Overview of the Joint Industry Project Wave impact on Fixed foundations I and II (WiFi JIP)
Erik-Jan de Ridder, Tim Bunnik
MARIN, Wageningen, The Netherlands
The objective of the Joint Industry Project Wave impact on Fixed foundations I/II (WiFi JIP) was to increase the understanding of breaking and steep wave impact's on fixed foundations of offshore wind turbines (OWT). The project was set-up as a Joint Industry Project (JIP) and in total 20 companies and research institutes participated in the project.

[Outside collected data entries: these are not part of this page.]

Simulation summary

When Nb4AsP3 [C2] (-1.5% (001) biaxial strain) is calculated with DFT-PBEsol, the theoretical bandgap energy is 0.0 eV.

When ZrHfPt [P4/nmm] (lattice fixed to that of ZrTiPt) is calculated with DFT-HSE06, the theoretical bandgap energy is 0.0 eV.

We ran HSE06+D3(BJ) on Ag2Ga2STe3 [P3m1] and found that its theoretical bandgap energy is 0.0 eV.

We ran DFT-HSE06 on La2Zn2AsSbO2 [P4mm] (+2.4% biaxial strain in (001), no Poisson relaxation) and found that its theoretical bandgap energy is 0.8 eV.

When HfNbTa2Ge2 [Cmcm] (at 2.5 gigapascals) is calculated with optB88-vdW, the theoretical bandgap energy is 0.0 eV.

We ran DFT-HSE06 on BeZnGe2Sb4 [I-4] and found that its theoretical bandgap energy is 0.6 eV.

When LaRhF6 [R-3] is calculated with HISS, the theoretical bandgap energy is 5.9 eV.

When Ba3SrAg4Se6 [Cm] (-1.5% biaxial strain in (100), no Poisson relaxation) is calculated with B3PW91, the theoretical bandgap energy is 2.4 eV.

When Cd2In2O5 [R3m] is calculated with sX-LDA, the theoretical bandgap energy is 1.5 eV.

We ran DFT-HSE06 on Sr2Al3 [Fdd2] (lattice fixed to that of Ca2Al3) and found that its theoretical bandgap energy is 0.0 eV.

We ran HISS on NiAs-type titanium monosulphide (-2.4% biaxial strain in (10-10), no Poisson relaxation) and found that its theoretical bandgap energy is 0.0 eV.

We ran DFT-HSE06 on Fr5CuO2Se [P4/mmm] (lattice fixed to that of Fr5CuO2Po) and found that its theoretical bandgap energy is 1.4 eV.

An overview of the complete WiFi JIP project will be presented. At the start of the project the state of the art design methods and guidelines were reviewed (WP1). Thereafter a jacket and a monopile foundation were designed using these state-of-the-art tools that were available at the start of the project. In the next phase the designed foundations were tested in MARIN's shallow water model basin. The model test results were used as validation for numerical simulations. WP4 delivered more understanding of the wave climate in OWT areas, like the North Sea, in terms of the probability of occurrence of breaking and steep waves. WP 8 provided analyses of the performed full scale measurements on the response of a OWT. The CFD simulations performed in WP 9 showed that a good agreement is obtained between the CFD simulations and the model and full scale measurement. In work package 10, an improved methodology was developed based on the outcome of the previous WP's to model the breaking wave impact of plunging type breakers. In WP 11 and 12 this new approach is applied on different case study's by ECN.
The method used in the WIFI JIP project, was by using the model tests results to validate the numerical CFD (computation fluid dynamic) models. Thereafter the CFD models were used to understand the complex loading of steep an breaking waves on a wind turbine foundation. This knowledge was then transformed in improved design methods and guidelines for modelling steep and breaking wave impacts on offshore wind turbine foundations.

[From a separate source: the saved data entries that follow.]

Q: What does HSE06 give for intermetallic AlCo (Pnma, No. 62)?
A: The calculated band gap is 0.00 eV.
In experiments on AlCo (Pm-3m), the band gap is 0 eV (metallic, no gap).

compound & space group & case & functional & remark & defect formation enthalpy ΔH$_f$ [eV] \\
\hline
monoclinic AlGe$_7$Zr$_4$ & No. 5 & neutral vacant Ge site (Va$_{\mathrm{Ge}}$) (site 3 of 5), 48-atom supercell, referenced to the pure elements & DFT (LDA) & doubtful: it includes the strain energy of another functional's geometry & 1.8 \\
tetragonal BaP$_2$Pd$_4$Sn & No. 123 & neutral vacant Pd site (Va$_{\mathrm{Pd}}$), 32-atom supercell, referenced to the pure elements & PET-OMAD-S (machine-learned potential) & - & 1.3 \\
First-principles data

Formula	Space group	Theory	Result
ordered In0.5Ga0.5Sn	P4/mmm, tetragonal	r²SCAN	Fermi-level DOS including spin-orbit effects 0.40 per eV per atom
ScRhPtGa	I-4m2, tetragonal	r²SCAN	Fermi-level DOS including spin-orbit effects 0.24 per eV per atom
SrAu3Sc4O12	Im-3, cubic	r²SCAN	Fermi-level DOS including spin-orbit effects 0.45 per eV per atom
La3Pt4Al4	Immm	r²SCAN	Fermi-level DOS including spin-orbit effects 0.45 per eV per atom; E_coh (SOC) 5.40 eV per atom
LaY3Pt2	Pmc2_1, orthorhombic	r²SCAN	Fermi-level DOS including spin-orbit effects 0.86 per eV per atom; E_coh (SOC) 5.36 eV per atom
LaAuZn2Ge	Imm2, orthorhombic	r²SCAN	Fermi-level DOS including spin-orbit effects 0.33 per eV per atom
Ba2Au3ZnGa4	P-4m2, tetragonal	r²SCAN	Fermi-level DOS including spin-orbit effects 0.53 per eV per atom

The foundations for the monopile was modelled as an rigid and flexible foundation. The foundations were tested in regular waves, irregular sea states and so called focused waves. During the model tests the wave heights, wave run-up, accelerations, impact pressures and loads on the foundation and boat landing were measured. For better understanding of the wave climate in OWT areas, like the North Sea, in terms of the probability of occurrence of breaking and steep waves, an extensive 5 week experimental program was for different water depths, currents and seabed shapes. The results were summarized in wave almanac which gives a overview of the measured loads for the different environmental combinations.
From the complete WIFI JIP it followed that for the existing design approach using streamfunction it is difficult to accurately capture the maximum wave load on a OWT foundation for steep and breaking waves. Within the JIP an improved design method was delivered in which the wave kinematics were obtained with a non-linear wave model instead of stream function. Furthermore and improved wave slamming formulation was developed which could be added to the guidelines.
The knowledge developed in the WIFI JIP can be used to improve the design of offshore wind turbine foundations from a wave loading point of view. The objective to share a part of our acquired knowledge is to make designers, operators and developers aware of the developed knowledge within the project.